Is Development the Price of 1.5°c and Net Zero for 2050?

The 2050 Global Target Framework needs to be reformulated and supplemented by Hard Intermediate Targets.  And two global fiscal instruments are needed—neither of which is a carbon tax—to secure an efficient global strategy to deliver it.

Pub. Date
03 November, 2022
Pub.
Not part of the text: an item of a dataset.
["Si", 0.8333, 0.1667, 0.3646], ["C", 0.1667, 0.6667, 0.3514], ["C", 0.3333, 0.0, 0.3514], ["C", 0.1667, 0.1667, 0.3514], ["C", 0.3333, 0.5, 0.3514], ["C", 0.5, 0.8333, 0.3514], ["C", 0.5, 0.3333, 0.3514], ["C", 0.6667, 0.6667, 0.3514], ["C", 0.8333, 0.0, 0.3514], ["C", 0.6667, 0.1667, 0.3514], ["C", 0.8333, 0.5, 0.3514], ["C", 0.0, 0.8333, 0.3514], ["C", 0.0, 0.3333, 0.3514], ["H", 0.1667, 0.6667, 0.3289], ["H", 0.3333, 0.0, 0.3289], ["H", 0.1667, 0.1667, 0.3289], ["H", 0.3333, 0.5, 0.3289], ["H", 0.5, 0.8333, 0.3289], ["H", 0.5, 0.3333, 0.3289], ["H", 0.6667, 0.6667, 0.3289], ["H", 0.8333, 0.0, 0.3289], ["H", 0.6667, 0.1667, 0.3289], ["H", 0.8333, 0.5, 0.3289], ["H", 0.0, 0.8333, 0.3289], ["H", 0.0, 0.3333, 0.3289], ["Si", 0.0016, 0.5048, 0.9992], ["Si", 0.1654, 0.8368, 0.9991], ["Si", 0.9972, 0.0011, 0.0004], ["Si", 0.1568, 0.3284, 0.9979], ["Si", 0.3297, 0.6687, 0.9989], ["Si", 0.3293, 0.1669, 0.0], ["Si", 0.5008, 0.501, 0.9989], ["Si", 0.6648, 0.8325, 0.002], ["Si", 0.5035, 0.0004, 0.999], ["Si", 0.667, 0.3383, 0.9996], ["Si", 0.8332, 0.668, 0.0012], ["Si", 0.8331, 0.1686, 0.0031], ["C", 0.166, 0.6705, 0.0131], ["C", 0.3357, 0.0015, 0.012], ["C", 0.1641, 0.1678, 0.0134], ["C", 0.3299, 0.4984, 0.0104], ["C", 0.4971, 0.8328, 0.0134], ["C", 0.4979, 0.3337, 0.0128], ["C", 0.6647, 0.6663, 0.0138], ["C", 0.832, 0.0003, 0.0147], ["C", 0.6649, 0.1696, 0.013], ["C", 0.834, 0.5012, 0.0135], ["C", 0.9994, 0.8353, 0.0132], ["C", 0.9988, 0.3367, 0.0134], ["Si", 0.1665, 0.6676, 0.0527], ["Si", 0.334, 1.0, 0.0524], ["Si", 0.1663, 0.1673, 0.0528], ["Si", 0.3326, 0.4994, 0.0518], ["Si", 0.4988, 0.8331, 0.053], ["Si", 0.4995, 0.3334, 0.0527], ["Si", 0.6661, 0.6663, 0.0532], ["Si", 0.8335, 0.9999, 0.0537], ["Si", 0.6658, 0.1674, 0.053], ["Si", 0.8338, 0.5, 0.053], ["Si", 0.0001, 0.8336, 0.0529], ["Si", 0.0003, 0.3344, 0.053], ["C", 0.1667, 0.5, 0.0661], ["C", 0.3333, 0.8333, 0.0661], ["C", 0.1667, 1.0, 0.0661], ["C", 0.3333, 0.3333, 0.0661], ["C", 0.5, 0.6667, 0.0661], ["C", 0.5, 0.1667, 0.0661], ["C", 0.6667, 0.5, 0.0661], ["C", 0.8333, 0.8333, 0.0661], ["C", 0.6667, 1.0, 0.0661], ["C", 0.8333, 0.3333, 0.0661], ["C", 0.0, 0.6667, 0.0661], ["C", 0.0, 0.1667, 0.0661], ["Si", 0.1667, 0.5, 0.1059], ["Si", 0.3333, 0.8333, 0.1059], ["Si", 0.1667, 1.0, 0.1059], ["Si", 0.3333, 0.3333, 0.1059], ["Si", 0.5, 0.6667, 0.1059], ["Si", 0.5, 0.1667, 0.1059], ["Si", 0.6667, 0.5, 0.1059], ["Si", 0.8333, 0.8333, 0.1059], ["Si", 0.6667, 1.0, 0.1059], ["Si", 0.8333, 0.3333, 0.1059], ["Si", 0.0, 0.6667, 0.1059], ["Si", 0.0, 0.1667, 0.1059], ["C", 0.1667, 0.6667, 0.1192], ["C", 0.3333, 0.0, 0.1192], ["C", 0.1667, 0.1667, 0.1192], ["C", 0.3333, 0.5, 0.1192], ["C", 0.5, 0.8333, 0.1192], ["C", 0.5, 0.3333, 0.1192], ["C", 0.6667, 0.6667, 0.1192], ["C", 0.8333, 0.0, 0.1192], ["C", 0.6667, 0.1667, 0.1192], ["C", 0.8333, 0.5, 0.1192], ["C", 0.0, 0.8333, 0.1192], ["C", 0.0, 0.3333, 0.1192], ["Si", 0.1667, 0.6667, 0.1589], ["Si", 0.3333, 0.0, 0.1589], ["Si", 0.1667, 0.1667, 0.1589], ["Si", 0.3333, 0.5, 0.1589], ["Si", 0.5, 0.8333, 0.1589], ["Si", 0.5, 0.3333, 0.1589], ["Si", 0.6667, 0.6667, 0.1589], ["Si", 0.8333, 0.0, 0.1589], ["Si", 0.6667, 0.1667, 0.1589], ["Si", 0.8333, 0.5, 0.1589], ["Si", 0.0, 0.8333, 0.1589], ["Si", 0.0, 0.3333, 0.1589], ["C", 1.0, 0.5, 0.172], ["C", 0.1667, 0.8333, 0.172], ["C", 0.0, 0.0, 0.172], ["C", 0.1667, 0.3333, 0.172], ["C", 0.3333, 0.6667, 0.172], ["C", 0.3333, 0.1667, 0.172], ["C", 0.5, 0.5, 0.172], ["C", 0.6667, 0.8333, 0.172], ["C", 0.5, 1.0, 0.172], ["C", 0.6667, 0.3333, 0.172], ["C", 0.8333, 0.6667, 0.172], ["C", 0.8333, 0.1667, 0.172], ["Si", 1.0, 0.5, 0.2119], ["Si", 0.1667, 0.8333, 0.2119], ["Si", 0.0, 0.0, 0.2119], ["Si", 0.1667, 0.3333, 0.2119], ["Si", 0.3333, 0.6667, 0.2119], ["Si", 0.3333, 0.1667, 0.2119], ["Si", 0.5, 0.5, 0.2119], ["Si", 0.6667, 0.8333, 0.2119], ["Si", 0.5, 1.0, 0.2119], ["Si", 0.6667, 0.3333, 0.2119], ["Si", 0.8333, 0.6667, 0.2119], ["Si", 0.8333, 0.1667, 0.2119], ["C", 0.1667, 0.6667, 0.2252], ["C", 0.3333, 0.0, 0.2252], ["C", 0.1667, 0.1667, 0.2252], ["C", 0.3333, 0.5, 0.2252], ["C", 0.5, 0.8333, 0.2252], ["C", 0.5, 0.3333, 0.2252], ["C", 0.6667, 0.6667, 0.2252], ["C", 0.8333, 0.0, 0.2252], ["C", 0.6667, 0.1667, 0.2252], ["C", 0.8333, 0.5, 0.2252], ["C", 0.0, 0.8333, 0.2252], ["C", 0.0, 0.3333, 0.2252], ["H", 0.1667, 0.6667, 0.2477], ["H", 0.3333, 0.0, 0.2477], ["H", 0.1667, 0.1667, 0.2477], ["H", 0.3333, 0.5, 0.2477], ["H", 0.5, 0.8333, 0.2477], ["H", 0.5, 0.3333, 0.2477], ["H", 0.6667, 0.6667, 0.2477], ["H", 0.8333, 0.0, 0.2477], ["H", 0.6667, 0.1667, 0.2477], ["H", 0.8333, 0.5, 0.2477], ["H", 0.0, 0.8333, 0.2477], ["H", 0.0, 0.3333, 0.2477], ["O", 0.3002, 0.0534, 0.9121], ["O", 0.004, 0.8333, 0.9189], ["O", 0.2946, 0.7914, 0.8118], ["Nb", 0.4163, 0.1915, 0.7763], ["Si", 0.2625, 0.3549, 0.69], ["Si", 0.3986, 0.0992, 0.633], ["O", 0.497, 0.1058, 0.7978], ["O", 0.3706, 0.3072, 0.7048], ["Nb", 0.2539, 0.907, 0.883], ["Nb", 0.8354, 0.4318, 0.8154], ["O", 0.2447, 0.9989, 0.6506], ["O", 0.7638, 0.2057, 0.746], ["O", 0.3162, 0.6732, 0.9647], ["O", 0.7666, 0.0208, 0.9249], ["O", 0.3418, 0.6707, 0.61], ["O", 0.6784, 0.4577, 0.8175], ["O", 0.6715, 0.3644, 0.9652], ["O", 0.1722, 0.35, 0.6107], ["O", 0.0691, 0.8438, 0.8106], ["Si", 0.1395, 0.7472, 0.7975], ["Nb", 0.9984, 0.8734, 0.8454], ["O", 0.1661, 0.7671, 0.764], ["O", 0.9866, 0.5156, 0.611], ["Nb", 0.3164, 0.8974, 0.7368], ["Nb", 0.38, 0.7289, 0.84], ["Nb", 0.8485, 0.5305, 0.6372], ["O", 0.091, 0.1196, 0.9185], ["O", 0.6662, 0.8468, 0.9677], ["O", 0.0271, 0.5843, 0.8079], ["O", 0.6417, 0.9415, 0.8134], ["O", 0.2283, 0.6068, 0.8617], ["O", 0.689, 0.5028, 0.7154], ["Nb", 0.6527, 0.0644, 0.785], ["Si", 0.6787, 0.5124, 0.9525], ["Nb", 0.1644, 0.0116, 0.9405], ["O", 0.8227, 0.1408, 0.6127], ["O", 0.8266, 0.4734, 0.7717], ["O", 0.7007, 0.3744, 0.6118], ["Si", 0.7541, 0.9981, 0.6335], ["Nb", 0.8948, 0.6645, 0.9002], ["O", 0.5383, 0.0014, 0.9644], ["O", 0.999, 0.0075, 0.9661], ["O", 0.9438, 0.4998, 0.6666], ["O", 0.1551, 0.8265, 0.6081], ["O", 0.2817, 0.046, 0.7502], ["O", 0.5717, 0.7963, 0.8567], ["O", 0.5616, 0.2946, 0.7529], ["O", 0.8951, 0.4238, 0.8534], ["O", 0.9554, 0.4681, 0.7205], ["Si", 0.7859, 0.0715, 0.7331], ["O", 0.0736, 0.754, 0.8679], ["O", 0.1127, 0.227, 0.6756], ["O", 0.466, 0.0221, 0.6123], ["O", 0.162, 0.8528, 0.9648], ["O", 0.8737, 0.0063, 0.6571], ["O", 0.8179, 0.653, 0.9671], ["Nb", 0.7722, 0.3994, 0.7373], ["O", 0.3873, 0.3181, 0.7983], ["O", 0.9538, 0.2885, 0.9088], ["O", 0.6554, 0.9837, 0.7107], ["O", 0.3463, 0.1812, 0.6107], ["O", 0.207, 0.7292, 0.7085], ["O", 0.6898, 0.8574, 0.6125], ["O", 0.2075, 0.555, 0.6577], ["Nb", 0.6059, 0.0826, 0.6835], ["O", 0.3053, 0.1516, 0.9658], ["O", 0.0074, 0.9941, 0.6098], ["O", 0.1167, 0.3048, 0.9642], ["Si", 0.9375, 0.1371, 0.6814], ["O", 0.477, 0.938, 0.7569], ["O", 0.9886, 0.5601, 0.9087], ["O", 0.5121, 0.1893, 0.6579], ["O", 0.2006, 0.505, 0.913], ["O", 0.1608, 0.0152, 0.8618], ["Nb", 0.5647, 0.3786, 0.688], ["O", 0.8332, 0.7171, 0.8672], ["O", 0.6512, 0.2685, 0.7013], ["O", 0.559, 0.5724, 0.7675], ["O", 0.9541, 0.7374, 0.6579], ["O", 0.3954, 0.9174, 0.8612], ["O", 0.8597, 0.6857, 0.61], ["O", 0.3795, 0.4478, 0.6646], ["Nb", 0.5392, 0.5347, 0.8024], ["O", 0.2096, 0.4513, 0.7075], ["O", 0.4213, 0.9913, 0.7021], ["O", 0.8326, 0.2048, 0.6778], ["O", 0.531, 0.5063, 0.9647], ["Nb", 0.0525, 0.4257, 0.8764], ["O", 0.4051, 0.5967, 0.8174], ["O", 0.0847, 0.3081, 0.8581], ["Nb", 0.1695, 0.6197, 0.9353], ["Nb", 0.0601, 0.883, 0.6339], ["O", 0.477, 0.5126, 0.6112], ["O", 0.8724, 0.9549, 0.8415], ["Nb", 0.9725, 0.1767, 0.9351], ["O", 0.7113, 0.542, 0.9194], ["O", 0.2588, 0.7893, 0.9129], ["O", 0.9287, 0.1001, 0.7155], ["O", 0.7841, 0.2406, 0.8032], ["O", 0.0179, 0.5166, 0.9652], ["O", 0.8199, 0.1467, 0.9684], ["O", 0.6958, 0.7203, 0.8166], ["Nb", 0.3108, 0.5068, 0.6318], ["Nb", 0.1083, 0.5489, 0.6933], ["O", 0.6708, 0.491, 0.6579], ["Si", 0.7016, 0.853, 0.8336], ["Si", 0.6806, 0.9927, 0.9537], ["O", 0.7593, 0.9912, 0.7631], ["O", 0.6154, 0.9808, 0.6516]]}, "structure_after_r2scan": {"lattice_angstrom": [[9.228, 5.328, 0.0], [-9.228, 5.328, 0.0], [0.0, 0.0, 47.533]], "sites_fractional": [["Si", 0.9985, 0.5021, 0.5768], ["Si", 0.1649, 0.8316, 0.5737], ["Si", 0.0026, 0.9993, 0.575], ["Si", 0.1659, 0.3345, 0.5754], ["Si", 0.3351, 0.6687, 0.5758], ["Si", 0.3376, 0.1712, 0.5765], ["Si", 0.4986, 0.5025, 0.5769], ["Si", 0.6707, 0.8353, 0.5769], ["Si", 0.4933, 0.003, 0.5782], ["Si", 0.6735, 0.3411, 0.578], ["Si", 0.8367, 0.6688, 0.5759], ["Si", 0.8309, 0.1605, 0.5783], ["C", 0.1675, 0.6657, 0.5629], ["C", 0.3315, 0.0018, 0.5627], ["C", 0.1692, 0.1691, 0.5636], ["C", 0.3326, 0.5009, 0.5623], ["C", 0.5026, 0.8386, 0.5648], ["C", 0.5039, 0.3374, 0.5641], ["C", 0.6674, 0.6678, 0.5641], ["C", 0.8355, 0.0004, 0.563], ["C", 0.6661, 0.1675, 0.5656], ["C", 0.8351, 0.5028, 0.5624], ["C", 0.0, 0.8337, 0.5616], ["C", 0.9962, 0.3315, 0.5647], ["Si", 0.1665, 0.6658, 0.5233], ["Si", 0.3333, 0.0006, 0.5233], ["Si", 0.1674, 0.1671, 0.5236], ["Si", 0.3332, 0.5, 0.5233], ["Si", 0.5007, 0.8348, 0.5242], ["Si", 0.5011, 0.3343, 0.5241], ["Si", 0.6667, 0.6666, 0.5239], ["Si", 0.8335, 0.0001, 0.5235], ["Si", 0.6665, 0.1667, 0.5246], ["Si", 0.8334, 0.5003, 0.5234], ["Si", 0.9995, 0.833, 0.5228], ["Si", 0.9985, 0.3326, 0.5241], ["C", 0.1667, 0.5, 0.5104], ["C", 0.3333, 0.8333, 0.5104], ["C", 0.1667, 1.0, 0.5104], ["C", 0.3333, 0.3333, 0.5104], ["C", 0.5, 0.6667, 0.5104], ["C", 0.5, 0.1667, 0.5104], ["C", 0.6667, 0.5, 0.5104], ["C", 0.8333, 0.8333, 0.5104], ["C", 0.6667, 1.0, 0.5104], ["C", 0.8333, 0.3333, 0.5104], ["C", 0.0, 0.6667, 0.5104], ["C", 0.0, 0.1667, 0.5104], ["Si", 0.1667, 0.5, 0.4706], ["Si", 0.3333, 0.8333, 0.4706], ["Si", 0.1667, 1.0, 0.4706], ["Si", 0.3333, 0.3333, 0.4706], ["Si", 0.5, 0.6667, 0.4706], ["Si", 0.5, 0.1667, 0.4706], ["Si", 0.6667, 0.5, 0.4706], ["Si", 0.8333, 0.8333, 0.4706], ["Si", 0.6667, 1.0, 0.4706], ["Si", 0.8333, 0.3333, 0.4706], ["Si", 0.0, 0.6667, 0.4706], ["Si", 0.0, 0.1667, 0.4706], ["C", 0.1667, 0.6667, 0.4573], ["C", 0.3333, 0.0, 0.4573], ["C", 0.1667, 0.1667, 0.4573], ["C", 0.3333, 0.5, 0.4573], ["C", 0.5, 0.8333, 0.4573], ["C", 0.5, 0.3333, 0.4573], ["C", 0.6667, 0.6667, 0.4573], ["C", 0.8333, 0.0, 0.4573], ["C", 0.6667, 0.1667, 0.4573], ["C", 0.8333, 0.5, 0.4573], ["C", 0.0, 0.8333, 0.4573], ["C", 0.0, 0.3333, 0.4573], ["Si", 0.1667, 0.6667, 0.4176], ["Si", 0.3333, 0.0, 0.4176], ["Si", 0.1667, 0.1667, 0.4176], ["Si", 0.3333, 0.5, 0.4176], ["Si", 0.5, 0.8333, 0.4176], ["Si", 0.5, 0.3333, 0.4176], ["Si", 0.6667, 0.6667, 0.4176], ["Si", 0.8333, 0.0, 0.4176], ["Si", 0.6667, 0.1667, 0.4176], ["Si", 0.8333, 0.5, 0.4176], ["Si", 0.0, 0.8333, 0.4176], ["Si", 0.0, 0.3333, 0.4176], ["C", 1.0, 0.5, 0.4045], ["C", 0.1667, 0.8333, 0.4045], ["C", 0.0, 0.0, 0.4045], ["C", 0.1667, 0.3333, 0.4045], ["C", 0.3333, 0.6667, 0.4045], ["C", 0.3333, 0.1667, 0.4045], ["C", 0.5, 0.5, 0.4045], ["C", 0.6667, 0.8333, 0.4045], ["C", 0.5, 1.0, 0.4045], ["C", 0.6667, 0.3333, 0.4045], ["C", 0.8333, 0.6667, 0.4045], ["C", 0.8333, 0.1667, 0.4045], ["Si", 1.0, 0.5, 0.3646], ["Si", 0.1667, 0.8333, 0.3646], ["Si", 0.0, 0.0, 0.3646], ["Si", 0.1667, 0.3333, 0.3646], ["Si", 0.3333, 0.6667, 0.3646], ["Si", 0.3333, 0.1667, 0.3646], ["Si", 0.5, 0.5, 0.3646], ["Si", 0.6667, 0.8333, 0.3646], ["Si", 0.5, 1.0, 0.3646], ["Si", 0.6667, 0.3333, 0.3646], ["Si", 0.8333, 0.6667, 0.3646], ["Si", 0.8333, 0.1667, 0.3646], ["C", 0.1667, 0.6667, 0.3514], ["C", 0.3333, 0.0, 0.3514], ["C", 0.1667, 0.1667, 0.3514], ["C", 0.3333, 0.5, 0.3514], ["C", 0.5, 0.8333, 0.3514], ["C", 0.5, 0.3333, 0.3514], ["C", 0.6667, 0.6667, 0.3514], ["C", 0.8333, 0.0, 0.3514], ["C", 0.6667, 0.1667, 0.3514], ["C", 0.8333, 0.5, 0.3514], ["C", 0.0, 0.8333, 0.3514], ["C", 0.0, 0.3333, 0.3514], ["H", 0.1667, 0.6667, 0.3289], ["H", 0.3333, 0.0, 0.3289], ["H", 0.1667, 0.1667, 0.3289], ["H", 0.3333, 0.5, 0.3289], ["H", 0.5, 0.8333, 0.3289], ["H", 0.5, 0.3333, 0.3289], ["H", 0.6667, 0.6667, 0.3289], ["H", 0.8333, 0.0, 0.3289], ["H", 0.6667, 0.1667, 0.3289], ["H", 0.8333, 0.5, 0.3289], ["H", 0.0, 0.8333, 0.3289], ["H", 0.0, 0.3333, 0.3289], ["Si", 0.0016, 0.5011, 0.9995],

Type

Main points

  • To implement a Pigovian strategy on global warming, by freeing ROW* entirely of any temperature obligations on its activity until it has secured income per capita parity with OECD;
  • That accordingly the headline target be changed from 1.5°c and net zero for all by 2050 to net recapture by the Global Emissions Core at least by 2045, and to an undated cap of 1.5°c;
  • To set intermediate annual aggregate Performance Criteria paths for the OECD aggregate and the 200 Plus aggregate to deliver these targets, defined on their respective emissions intensity of output, with adjusters for emissions shifting to and efficiencies by ROW, and indicative Performance Criteria for 2026 onwards;
  • That enforcement should focus on the least emissions-efficient members of OECD and 200 Plus respectively—in the first instance by naming and shaming them;
  • To establish an Emissions Inefficiency Tariff to be applied as necessary to OECD and 200 Plus so as to drive delivery of the Pigovian Strategy;
  • For a recurring (as needed) tax on global billionaires strictly hypothecated to finance expenditure on global scale emissions recapture by a Global Recapture Fund;
  • To activate the EIT contingent on breaches of the Performance Criteria, to pre-announce such activation, and to activate the Global Recapture Fund immediately;
  • That ROW, perhaps catalyzed by the African Union, assert this case for a Pigovian Strategy on global warming in upcoming COPs and in all international fora.

* ROW is all small developing countries, thus excluding the Global Emissions Core—namely the OECD and 200 Plus, the large-carbon-emitting emerging markets.